Pelosi’s Timing on Trade Deal Raises Questions about Impeachment Anxiety

‘This is a day we’ve all been working to and working for on the path to “yes”…’

(Ben Sellers, Liberty Headlines) After achieving Democrats’ signature agenda item on Tuesday—announcing two articles of impeachment against President Donald Trump—House Speaker Nancy Pelosi, D-Calif., immediately shifted focus by supporting a pending deal on one of Trump’s top priorities.

Pelosi followed the House Judiciary announcement in short succession with a press conference on the USMCA trade deal that Trump negotiated with neighboring Mexico and Canada to replace the Bill Clinton-era NAFTA pact.

“This is a day we’ve all been working to and working for on the path to ‘yes,’” she said at the press conference, ostensibly in reference to the trade agreement.

“We were in range for a while, uh, but until we could cross a certain threshold of enforcement for our workers rights, for environment and for the prescription drug issue—as you know they were three of the areas that we had put out there,” Pelosi continued.

With many on both sides of the issue seeing Democrats’ impeachment effort as the pinnacle of political dysfunction in Washington, the rare show of bipartisanship sought—at the very least—to blunt the outrage.

Prior to Thanksgiving, Pelosi met with a group of vulnerable freshman Democrats, some of whom had conveyed anxiety about the House leadership’s prioritization of the politically risky impeachment over the trade agreement.

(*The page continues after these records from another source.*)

Machine-learning estimates, not calculations

ML-predicted hybrid DFT (HSE06) gives C on O's site next to Fe on Hf's site in HfO2 (space group Pca21) an E_bind (> 0 is attractive) for C_O^{6+} + Fe_Hf^{-} ⇌ (C_O–Fe_Hf)^{5+} of 1.95 eV.

ML-estimated hybrid DFT (HSE06) predicts that the complex formed by a Ga-on-In substitution and a Cl-on-O substitution in bixbyite indium sesquioxide (space group Ia-3, No. 206) has an E_bind (> 0 is attractive) for Fermi energy at the conduction band edge of 0.41 eV.

ML-predicted hybrid DFT (HSE06) predicts that the complex formed by a vanadium interstitial and an O interstitial in elemental silicon has an E_bind (> 0 is attractive) for O_i^{0} + vanadium_i^{+} ⇌ (O_i–vanadium_i)^{+} of 0.79 eV.

ML-hybrid DFT (HSE06) predicts that the complex formed by a W-on-Al substitution and a Li-on-Al substitution in alpha-aluminium oxide (remark: shallow levels aren't counted) has a (+/0) level relative to the valence band maximum of 3.41 eV.

estimated hybrid DFT (HSE06) gives the complex formed by a Na interstitial and an Al-on-Si substitution in hafnon (hafnium orthosilicate) an E_bind (> 0 is attractive) for neutral pair from neutral constituents of 6.76 eV.

estimated hybrid DFT (HSE06) predicts that Si on Ga's site next to interstitial C in zinc-blende GaAs (space group F-43m) (remark: shallow levels aren't counted) has a (+/0) level relative to the valence band maximum of 0.68 eV.

estimated hybrid DFT (HSE06) predicts that the complex formed by a Zn-on-La substitution and a Sb-on-La substitution in A-lanthanum(III) oxide has an E_bind (> 0 is attractive) for Fermi energy at mid-gap of 0.7 eV.

surrogate hybrid DFT (HSE06) gives the complex formed by a La-on-Al substitution and a Ga-on-As substitution in aluminium arsenide an E_bind (> 0 is attractive) for neutral pair from neutral constituents of 0.42 eV.

ML-estimated DFT (r2SCAN) gives interstitial F diffusion in titania (space group P42/mnm, No. 136) (rutile, 1- charge state) a migration barrier of 0.36 eV.

ML-estimated hybrid DFT (HSE06) gives the complex formed by a vacancy on the Si sublattice and a La-on-Zr substitution in zircon-type ZrSiO4 (remark: shallow levels aren't counted) a (+/0) level relative to the valence band maximum of 0.51 eV.

ML-predicted hybrid DFT (HSE06) predicts that Al on Zr's site next to interstitial N in monoclinic ZrO2 (space group P21/c) has an E_bind (> 0 is attractive) for Al_Zr^{-} + N_i^{2+} ⇌ (Al_Zr–N_i)^{+} of 1.8 eV.

ML-estimated hybrid DFT (HSE06) gives interstitial Cu next to interstitial Li in diamond-cubic Ge (space group Fd-3m) an E_bind (> 0 is attractive) for Cu_i^{+} + Li_i^{+} ⇌ (Cu_i–Li_i)^{2+} of -0.13 eV.

ML-estimated hybrid DFT (HSE06) predicts that the complex formed by a C self-interstitial and a Zn-on-C substitution in 4H-carborundum (space group P63mc, No. 186) has an E_bind (> 0 is attractive) for Zn_C^{2-} + C_i^{0} ⇌ (Zn_C–C_i)^{2-} of 1.11 eV.

ML-predicted hybrid DFT (HSE06) predicts that the complex formed by a F interstitial and a Si-on-Zn substitution in zinc(II) selenide (remark: shallow levels aren't counted) has a (+/-) level relative to the valence band maximum of 2.33 eV.

surrogate DFT (r2SCAN) predicts that interstitial Pd diffusion in lithium metatantalate (space group R3c, No. 161) (rhombohedral, 2+ charge state) has a migration barrier of 1.68 eV.

estimated hybrid DFT (HSE06) gives the complex formed by a Sc-on-Hf substitution and a Re-on-Zr substitution in hafnium zirconate (space group Pc, No. 7) (ordered arrangement of the alloy atoms) (remark: shallow levels aren't counted) a (-/2-) level relative to the valence band maximum of 4.69 eV.

surrogate hybrid DFT (HSE06) gives B on C's site next to Co on C's site in C (space group Fd-3m) (remark: shallow levels aren't counted) a (-/2-) level relative to the valence band maximum of 4.94 eV.

ML-predicted hybrid DFT (HSE06) predicts that the complex formed by a Cr interstitial and a Ti-on-Ga substitution in gallium(III) nitride (remark: shallow levels aren't counted) has a (3+/2+) level relative to the valence band maximum of 1.03 eV.

estimated hybrid DFT (HSE06) gives the complex formed by a Be interstitial and a vacancy on the O sublattice in bixbyite yttrium(III) oxide (remark: shallow levels aren't counted) a (2+/0) level relative to the valence band maximum of 4.59 eV.

estimated DFT (r2SCAN) predicts that interstitial vanadium diffusion in gallia (space group C2/m, No. 12) (β-phase, 2+ charge state) has a migration barrier of 0.94 eV.

ML-hybrid DFT (HSE06) predicts that As on Ge's site next to Te on O's site in α-quartz GeO2 (space group P3121) has an E_bind (> 0 is attractive) for neutral pair from neutral constituents of 1.17 eV.

estimated DFT (r2SCAN) gives interstitial N diffusion in dicopper oxide (space group Pn-3m, No. 224) (cuprite, 1- charge state) a migration barrier of 1.03 eV.

ML-predicted DFT (r2SCAN) gives interstitial Ni diffusion in gallium(III) phosphide (2+ charge state) a migration barrier of 0.85 eV.

ML-predicted hybrid DFT (HSE06) gives P on S's site next to Y on Mo's site in 2H-MoS2 (space group P63/mmc) (remark: shallow levels aren't counted) a (2-/3-) level's depth below the conduction band minimum of 0.31 eV.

During Tuesday’s press conference, Pelosi praised the eight Democratic members of the negotiating task force—as well as Richard Trumka, president of the AFL–CIO labor union—for their persistence.

“There is no question, of course, that this trade agreement is much better than NAFTA,” she said.

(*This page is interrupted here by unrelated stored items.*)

These calculated values have been blurred a little, so none is exact

compound & space group & case & method & remark & result \\
\hline
α-quartz SiO2 & - & C on Si's site next to interstitial H & approximate HSE06 & - & binding energy at E_F = the valence band's top 0.46 eV \\
monoclinic ZrO2 & - & F_O-Mg_Zr complex & approximate HSE06 & the host may rearrange around F_O–Mg_Zr(+1) & binding energy of the +1 complex 0.93 eV \\
wurtzite AlN & P63mc & nearest-neighbor pair of S in place of one N atom and a S_N substitution & approximate HSE06 & - & binding energy associated with S_N(0) + S_N(+1) → S_N–S_N(+1) -0.03 eV \\
wurtzite GaN & - & nearest-neighbor pair of an extra, interstitial H atom and O at a N site & approximate HSE06 & - & stabilization energy of the pair in O_N(+1) + H_i(-1) → O_N–H_i(0) 1.17 eV \\
ZB GaAs & - & In-on-Ga substitution paired with the Te-on-As substitution at nearest-neighbour distance & approximate HSE06 & - & E_B (neutral) -0.13 eV \\
ZnTe & - & -3 state of substitutional Na on the Zn sublattice diffusing with a Zn vacancy, zinc-blende & approximate r2SCAN & The guest and the vacancy have formal charges of one sign, so they may repel, and be kept together only by the definition; In r2SCAN a form with the empty site further from the guest, or the host further rearranged, lies up to 0.2 eV below the lowest compact form & energy barrier for diffusion (excluding formation) (in all three dimensions) 1.05 eV \\
2H-WSe2 & - & tungsten vacancy & approximate HSE06 & at or just beyond a band edge in HSE06 & transition level above valence band (+1/0) 0.16 eV \\
4H-SiC & - & complex of arsenic at a silicon site and interstitial oxygen & approximate HSE06 & - & binding energy (positive if they attract) (As_Si(+1) + O_i(0) → As_Si–O_i(+1)) -0.04 eV \\
bixbyite Y2O3 & - & complex of Ca on the Y site and a H atom at an interstitial site & approximate HSE06 & - & +1/0 charge-state transition energy above the VBM 0.47 eV \\
Si2N2O & - & Co_i(+1), orthorhombic, unpaired electrons: 2 & approximate r2SCAN & - & long-range migration barrier (along [0 0 1]) 0.16 eV \\
monoclinic HfO2 & P21/c & Ca_Hf-N_O complex & approximate HSE06 & the host may rearrange around Ca_Hf–N_O(+4); Ca_Hf–N_O(+4) may not be converged; the host may rearrange around Ca_Hf(0) & complex binding energy, Ca_Hf(0) + N_O(+4) → Ca_Hf–N_O(+4) 1.95 eV \\
wurtzite BeO & - & Ca substituting Be and migrating via a Be vacancy [-2] & approximate r2SCAN & - & migration energy (within the (0 0 1) plane) 1.86 eV \\
ZnSe & - & Cr on interstitial sites in the +2 charge state, zinc-blende, unpaired electrons: 4 & approximate HSE06 & - & migration enthalpy (in all three dimensions) 0.37 eV \\
zinc-blende GaSb & - & nearest-neighbour pair of a vacancy left by a missing Ga atom and the Be_Ga substitutional defect & approximate HSE06 & - & binding energy (positive if they attract) (Be_Ga(-1) + v_Ga(-2) → Be_Ga–v_Ga(-3)) -0.17 eV \\
β-Ga2O3 & C2/m & Zr substituting for Ga and substitutional S on the O site side by side & approximate HSE06 & - & charge-conserving binding energy for S_O(0) + Zr_Ga(+1) → S_O–Zr_Ga(+1) -0.63 eV \\
hexagonal La2O3 & - & Hf on La's site next to Si on La's site & approximate HSE06 & the host may rearrange around Hf_La–Si_La(+5) & energy lowering upon pairing, Hf_La(+1) + Si_La(+1) + 3 h⁺ → Hf_La–Si_La(+5) 0.36 eV \\
diamond cubic Si & - & Bi on Si's site next to In on Si's site & approximate HSE06 & - & binding energy in the neutral charge state 1.45 eV \\
rutile SnO2 & - & Cl interstitial, q = +1 & approximate HSE06 & - & rate-limiting migration barrier (along [0 0 1]) 0.37 eV \\
AlAs & F-43m & migration of interstitial B, zinc-blende, charge -1 & approximate HSE06 & - & migration barrier (in all three dimensions) 0.27 eV \\
zinc-blende GaP & - & Te_P-H_i pair & approximate HSE06 & - & binding energy (positive if they attract) (between neutral defects) 2.7 eV \\
BAs & - & Br_i(+1), zinc-blende & approximate r2SCAN & - & migration barrier (in all three dimensions) 1.15 eV \\
LiTaO3 & - & C interstitial carrying total charge -2, rhombohedral & approximate HSE06 & The lowest form's or the saddle's largest moves, in the smaller cell and then in HSE06, add up to over 0.8 Å, so HSE06's value is less sure & migration barrier (in all three dimensions) 1.45 eV \\
sapphire (Al2O3) & - & nearest-neighbor pair of an O interstitial and Ge in place of one Al atom & approximate HSE06 & - & energy gain upon Ge_Al(+1) + O_i(0) → Ge_Al–O_i(+1) -0.24 eV \\
YOF & - & Si on interstitial sites [0], rhombohedral & approximate HSE06 & In r2SCAN a form with the displaced host atom further from the guest, or the host further rearranged, lies up to 0.4 eV below the lowest compact form; In r2SCAN the search met a form with two or more host atoms on other elements' sites, 1.7 eV under the path's top & hopping barrier for long-range diffusion (within the (0 0 1) plane) 0.54 eV \\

“But in terms of our work here, it is infinitely better than what was initially oppo—uh—proposed by the administration,” she added. “… It’s a victory for America’s workers. It’s one that we take great pride—uh—great pride in advancing.”

Pelosi spoke for about three minutes before handing the podium to Rep. Richard Neal, D-Mass., chair of the House Ways and Means Committee and leader of the task force that worked to negotiate the Trump agreement. “He was, indeed, a maestro,” Pelosi said.

Both Democrats and Republicans applauded the breakthrough—which Trump, himself, had touted a day earlier.

Rep. Barry Loudermilk, R-Ga., sought to put it into perspective by saying House Democrats had come to the table out of political necessity.

“Speaker Pelosi’s ‘dam of obstruction’ has formed a small crack in which President Trump’s USMCA trade agreement has leaked through,” he said in a statement.

“… Overwhelming public support for USMCA and a growing frustration of obstruction is what has brought USMCA to a vote, but the Democrats will certainly try to take full credit,” Loudermilk continued. “Once in place, USMCA will bring another $68 billion to our historically strong economy, creating more jobs, more pay increases, and more stability for American workers, as well as our trade partners in Canada and Mexico.”

Still, the timing of it raised even more questions about the other story that was sure to eclipse it in the news cycle.

Pelosi’s decision to pair the announcement with the earlier filing of impeachment articles may simply be a bid to appease her divided base and make Democrats seem more reasonable than their singular-minded obsession with attacking Trump would suggest.

However, there are other indications that Pelosi may genuinely be feeling the strain of the Left’s impeachment gambit and actively seeking to downplay the move after becoming mired in skepticism and criticism.

The raw nerves appeared to show in a flash of rage last week after Fox News correspondent Ed Henry asked her if she hated Trump.

During a CNN town hall Thursday, intending to advance her case for articles impeachment, Pelosi instead became frazzled by audience questions and instructed them to stop asking about it, reported Yahoo News.

“Can we not have any more questions about impeachment?” Pelosi said, to laughter from the audience. “I don’t mind questions, but to ask me questions through the prism of the White House is like, what?”

Throughout the process, Pelosi’s inconsistent statements—from her previous insistence upon bipartisan support to her shifting timeline for voting on the articles—has undercut the claims that Democrats are taking it seriously.

Whether the newfound focus on compromise with the trade deal is a savvy and shrewdly calculated plan to navigate the choppy waters ahead or, rather, a reactive and desperate bid to deflect attention from the already cascading chain of regrets, it remains to be seen.